__Tasks__
1) Using the thread on two families of sets, please mark each statement yes or no and quote the words of the thread that decide it: (a) the set $X$ in the question is allowed to be empty; (b) the asker has proved the reverse inclusion under the assumption that $A\in S_{\mu}$; (c) the asker would welcome a hint on building a counterexample.
2) Which set does Answer 1 in the thread on two families of sets take as $A$?

Are these two families of sets the same without the assumption of measurability?

Question

Suppose we have a nonempty set $X$ and an outer measure $\mu$ on $\mathcal{P}(X)$. Let's denote the $\sigma$-algebra of $\mu$-measurable sets, i.e. $\sigma$-algebra from Caratheodoty extension theorem, as $S_{\mu}$. Suppose $A\subset X$. I wanted to check whether the following equality holds: $$S_{\mu|_{\mathcal{P}(A)}}=\{C\cap A:C\in S_{\mu}\}$$ I've managed to prove that $\{C\cap A:C\in S_{\mu}\}\subset S_{\mu|_{\mathcal{P}(A)}}$. Also I've managed to prove the reverse inclusion under the assumption that $A\in S_{\mu}$. Now my question is this, is the reverse inclusion true without the mentioned assumption ? I would be grateful if you could give me some hint to prove this statement or hint on constructing counterexample.

Answer 1

Let $X = \{a, b, c\}$ and $\mu(\{a\}) = \mu(\{b\}) = \mu(\{c\}) = 1$, $\mu(\{a, b\}) = \mu(\{a, c\}) = \mu(\{b, c\}) = 2$ and $\mu(\{a, b, c\}) = 10$.

Then $S_\mu = \{\varnothing, X\}$.

Take $A = \{a, b\}$. Then $S_{\mu|_{\mathcal P(A)}} = \mathcal P(A)$

__Information supplied__

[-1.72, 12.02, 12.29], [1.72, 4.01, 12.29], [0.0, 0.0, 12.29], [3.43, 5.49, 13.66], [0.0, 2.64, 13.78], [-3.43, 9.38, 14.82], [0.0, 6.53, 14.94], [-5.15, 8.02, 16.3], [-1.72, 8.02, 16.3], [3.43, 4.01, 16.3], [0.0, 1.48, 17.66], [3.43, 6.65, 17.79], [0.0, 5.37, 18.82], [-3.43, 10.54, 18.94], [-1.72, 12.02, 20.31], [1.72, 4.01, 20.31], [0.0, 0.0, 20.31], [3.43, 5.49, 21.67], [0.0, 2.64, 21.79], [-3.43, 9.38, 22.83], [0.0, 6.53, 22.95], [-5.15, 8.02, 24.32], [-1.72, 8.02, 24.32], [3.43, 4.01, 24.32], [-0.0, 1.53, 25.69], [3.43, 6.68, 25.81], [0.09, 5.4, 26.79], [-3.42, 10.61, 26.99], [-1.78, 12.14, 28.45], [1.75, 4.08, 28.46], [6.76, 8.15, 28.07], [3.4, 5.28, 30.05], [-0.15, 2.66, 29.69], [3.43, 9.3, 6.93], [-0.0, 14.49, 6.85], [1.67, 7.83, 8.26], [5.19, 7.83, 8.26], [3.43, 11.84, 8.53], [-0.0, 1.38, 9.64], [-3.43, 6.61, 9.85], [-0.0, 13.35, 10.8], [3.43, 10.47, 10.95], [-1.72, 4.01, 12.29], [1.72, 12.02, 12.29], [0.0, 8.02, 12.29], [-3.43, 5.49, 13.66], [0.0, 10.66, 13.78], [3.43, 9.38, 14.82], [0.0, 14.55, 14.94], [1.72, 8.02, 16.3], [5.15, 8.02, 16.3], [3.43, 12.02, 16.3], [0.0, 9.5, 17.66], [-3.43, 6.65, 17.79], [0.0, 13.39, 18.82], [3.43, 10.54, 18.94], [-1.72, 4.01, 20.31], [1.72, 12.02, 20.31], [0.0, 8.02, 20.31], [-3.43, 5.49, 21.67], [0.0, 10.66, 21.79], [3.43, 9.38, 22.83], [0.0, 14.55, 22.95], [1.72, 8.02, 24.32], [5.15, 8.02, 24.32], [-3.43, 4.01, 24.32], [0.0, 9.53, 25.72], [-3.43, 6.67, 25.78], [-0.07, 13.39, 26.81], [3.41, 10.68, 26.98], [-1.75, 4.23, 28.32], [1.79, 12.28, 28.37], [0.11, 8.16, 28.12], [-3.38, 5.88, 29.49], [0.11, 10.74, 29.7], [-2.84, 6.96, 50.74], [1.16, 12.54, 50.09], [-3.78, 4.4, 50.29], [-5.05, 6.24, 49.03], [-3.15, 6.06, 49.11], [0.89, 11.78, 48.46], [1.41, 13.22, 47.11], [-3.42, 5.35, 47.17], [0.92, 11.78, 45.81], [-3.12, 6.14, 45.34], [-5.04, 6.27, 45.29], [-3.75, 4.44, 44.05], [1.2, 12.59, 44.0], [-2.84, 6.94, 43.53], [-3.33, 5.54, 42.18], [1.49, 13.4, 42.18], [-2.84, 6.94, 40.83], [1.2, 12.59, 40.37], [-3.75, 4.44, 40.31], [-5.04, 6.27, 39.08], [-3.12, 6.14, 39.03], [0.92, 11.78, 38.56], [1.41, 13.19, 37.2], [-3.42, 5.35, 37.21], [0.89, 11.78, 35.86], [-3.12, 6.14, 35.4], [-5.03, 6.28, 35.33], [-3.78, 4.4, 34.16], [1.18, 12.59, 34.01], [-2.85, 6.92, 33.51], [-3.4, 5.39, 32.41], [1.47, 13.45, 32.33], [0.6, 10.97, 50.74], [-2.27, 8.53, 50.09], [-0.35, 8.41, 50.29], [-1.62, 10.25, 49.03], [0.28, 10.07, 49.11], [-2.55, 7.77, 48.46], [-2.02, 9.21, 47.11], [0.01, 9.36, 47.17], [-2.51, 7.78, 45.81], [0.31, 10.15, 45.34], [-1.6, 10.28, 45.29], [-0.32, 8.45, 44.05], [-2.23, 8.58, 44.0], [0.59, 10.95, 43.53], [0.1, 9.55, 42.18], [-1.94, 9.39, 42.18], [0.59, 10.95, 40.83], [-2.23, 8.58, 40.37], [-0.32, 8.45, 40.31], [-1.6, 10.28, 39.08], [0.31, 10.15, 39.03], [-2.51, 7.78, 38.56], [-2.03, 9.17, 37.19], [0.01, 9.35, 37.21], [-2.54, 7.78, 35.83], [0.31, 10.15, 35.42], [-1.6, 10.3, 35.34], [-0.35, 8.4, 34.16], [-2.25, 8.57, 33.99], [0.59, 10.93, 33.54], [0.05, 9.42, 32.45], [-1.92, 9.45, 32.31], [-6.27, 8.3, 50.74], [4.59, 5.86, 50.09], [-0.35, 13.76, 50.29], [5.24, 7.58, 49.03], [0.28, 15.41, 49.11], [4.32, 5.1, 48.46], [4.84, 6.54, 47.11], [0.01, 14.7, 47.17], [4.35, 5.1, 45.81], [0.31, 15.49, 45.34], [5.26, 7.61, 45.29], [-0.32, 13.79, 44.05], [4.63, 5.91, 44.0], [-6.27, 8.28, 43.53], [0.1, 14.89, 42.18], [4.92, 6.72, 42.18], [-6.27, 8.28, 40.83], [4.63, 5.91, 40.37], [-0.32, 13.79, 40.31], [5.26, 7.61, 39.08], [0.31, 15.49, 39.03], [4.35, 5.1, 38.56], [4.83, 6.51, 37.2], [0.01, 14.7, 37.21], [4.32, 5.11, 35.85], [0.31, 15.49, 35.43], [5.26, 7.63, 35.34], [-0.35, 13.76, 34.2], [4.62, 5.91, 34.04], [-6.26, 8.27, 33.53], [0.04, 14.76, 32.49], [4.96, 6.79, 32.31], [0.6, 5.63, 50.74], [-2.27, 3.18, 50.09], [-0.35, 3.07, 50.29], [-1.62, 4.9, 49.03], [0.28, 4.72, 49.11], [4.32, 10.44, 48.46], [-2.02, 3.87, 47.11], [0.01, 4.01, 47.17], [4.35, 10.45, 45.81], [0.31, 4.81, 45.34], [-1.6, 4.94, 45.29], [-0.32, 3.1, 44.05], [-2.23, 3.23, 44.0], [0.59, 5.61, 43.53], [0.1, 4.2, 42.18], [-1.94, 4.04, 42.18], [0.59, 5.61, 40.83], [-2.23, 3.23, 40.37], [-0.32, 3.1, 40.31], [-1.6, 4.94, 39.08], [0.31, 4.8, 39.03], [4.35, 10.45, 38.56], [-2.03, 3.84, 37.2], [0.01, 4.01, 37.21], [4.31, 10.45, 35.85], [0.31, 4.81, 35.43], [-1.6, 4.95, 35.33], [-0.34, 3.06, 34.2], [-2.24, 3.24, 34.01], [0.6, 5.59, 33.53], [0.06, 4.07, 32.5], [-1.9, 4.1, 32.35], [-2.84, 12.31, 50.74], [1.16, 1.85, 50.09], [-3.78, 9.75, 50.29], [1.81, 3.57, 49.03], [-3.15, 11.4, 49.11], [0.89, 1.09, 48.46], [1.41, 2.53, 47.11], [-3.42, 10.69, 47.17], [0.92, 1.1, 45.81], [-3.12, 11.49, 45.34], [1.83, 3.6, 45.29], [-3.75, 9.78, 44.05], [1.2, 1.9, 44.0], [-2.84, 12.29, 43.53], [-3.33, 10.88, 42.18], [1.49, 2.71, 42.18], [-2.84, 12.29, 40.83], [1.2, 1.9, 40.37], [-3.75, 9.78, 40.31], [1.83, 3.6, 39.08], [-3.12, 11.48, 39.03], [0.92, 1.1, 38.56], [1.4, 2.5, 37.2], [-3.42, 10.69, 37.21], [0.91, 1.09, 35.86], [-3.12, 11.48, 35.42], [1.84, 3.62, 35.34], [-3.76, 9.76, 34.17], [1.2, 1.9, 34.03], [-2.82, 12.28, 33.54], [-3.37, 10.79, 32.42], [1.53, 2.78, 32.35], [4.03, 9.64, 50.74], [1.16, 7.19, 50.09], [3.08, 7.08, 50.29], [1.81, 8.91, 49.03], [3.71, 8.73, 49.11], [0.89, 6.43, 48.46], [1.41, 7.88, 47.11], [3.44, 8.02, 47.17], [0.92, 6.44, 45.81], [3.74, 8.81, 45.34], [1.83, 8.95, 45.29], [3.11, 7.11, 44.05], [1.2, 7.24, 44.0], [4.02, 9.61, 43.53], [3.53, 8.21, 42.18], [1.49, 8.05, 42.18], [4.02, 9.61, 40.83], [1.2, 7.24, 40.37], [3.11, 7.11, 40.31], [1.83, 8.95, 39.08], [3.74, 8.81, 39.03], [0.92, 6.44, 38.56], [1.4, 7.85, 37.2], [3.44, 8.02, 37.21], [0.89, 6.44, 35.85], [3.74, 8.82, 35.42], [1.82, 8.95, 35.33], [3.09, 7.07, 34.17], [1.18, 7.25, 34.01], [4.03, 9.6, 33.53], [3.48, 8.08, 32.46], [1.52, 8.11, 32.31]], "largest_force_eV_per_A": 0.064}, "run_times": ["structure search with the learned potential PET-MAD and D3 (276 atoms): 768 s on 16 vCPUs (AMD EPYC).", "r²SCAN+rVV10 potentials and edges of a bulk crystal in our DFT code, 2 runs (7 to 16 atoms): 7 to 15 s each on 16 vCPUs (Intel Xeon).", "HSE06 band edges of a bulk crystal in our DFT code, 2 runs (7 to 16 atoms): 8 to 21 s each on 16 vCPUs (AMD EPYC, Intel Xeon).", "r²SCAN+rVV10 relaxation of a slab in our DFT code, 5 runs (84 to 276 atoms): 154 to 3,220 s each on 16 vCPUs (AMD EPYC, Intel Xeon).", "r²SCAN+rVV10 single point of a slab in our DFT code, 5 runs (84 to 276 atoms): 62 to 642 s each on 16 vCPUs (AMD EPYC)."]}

__Answers to the tasks__
1)
(a) No: "Suppose we have a nonempty set $X$"
(b) Yes: "I've managed to prove the reverse inclusion under the assumption that $A\in S_{\mu}$"
(c) Yes: "I would be grateful if you could give me some hint to prove this statement or hint on constructing counterexample."

2) $\{a, b\}$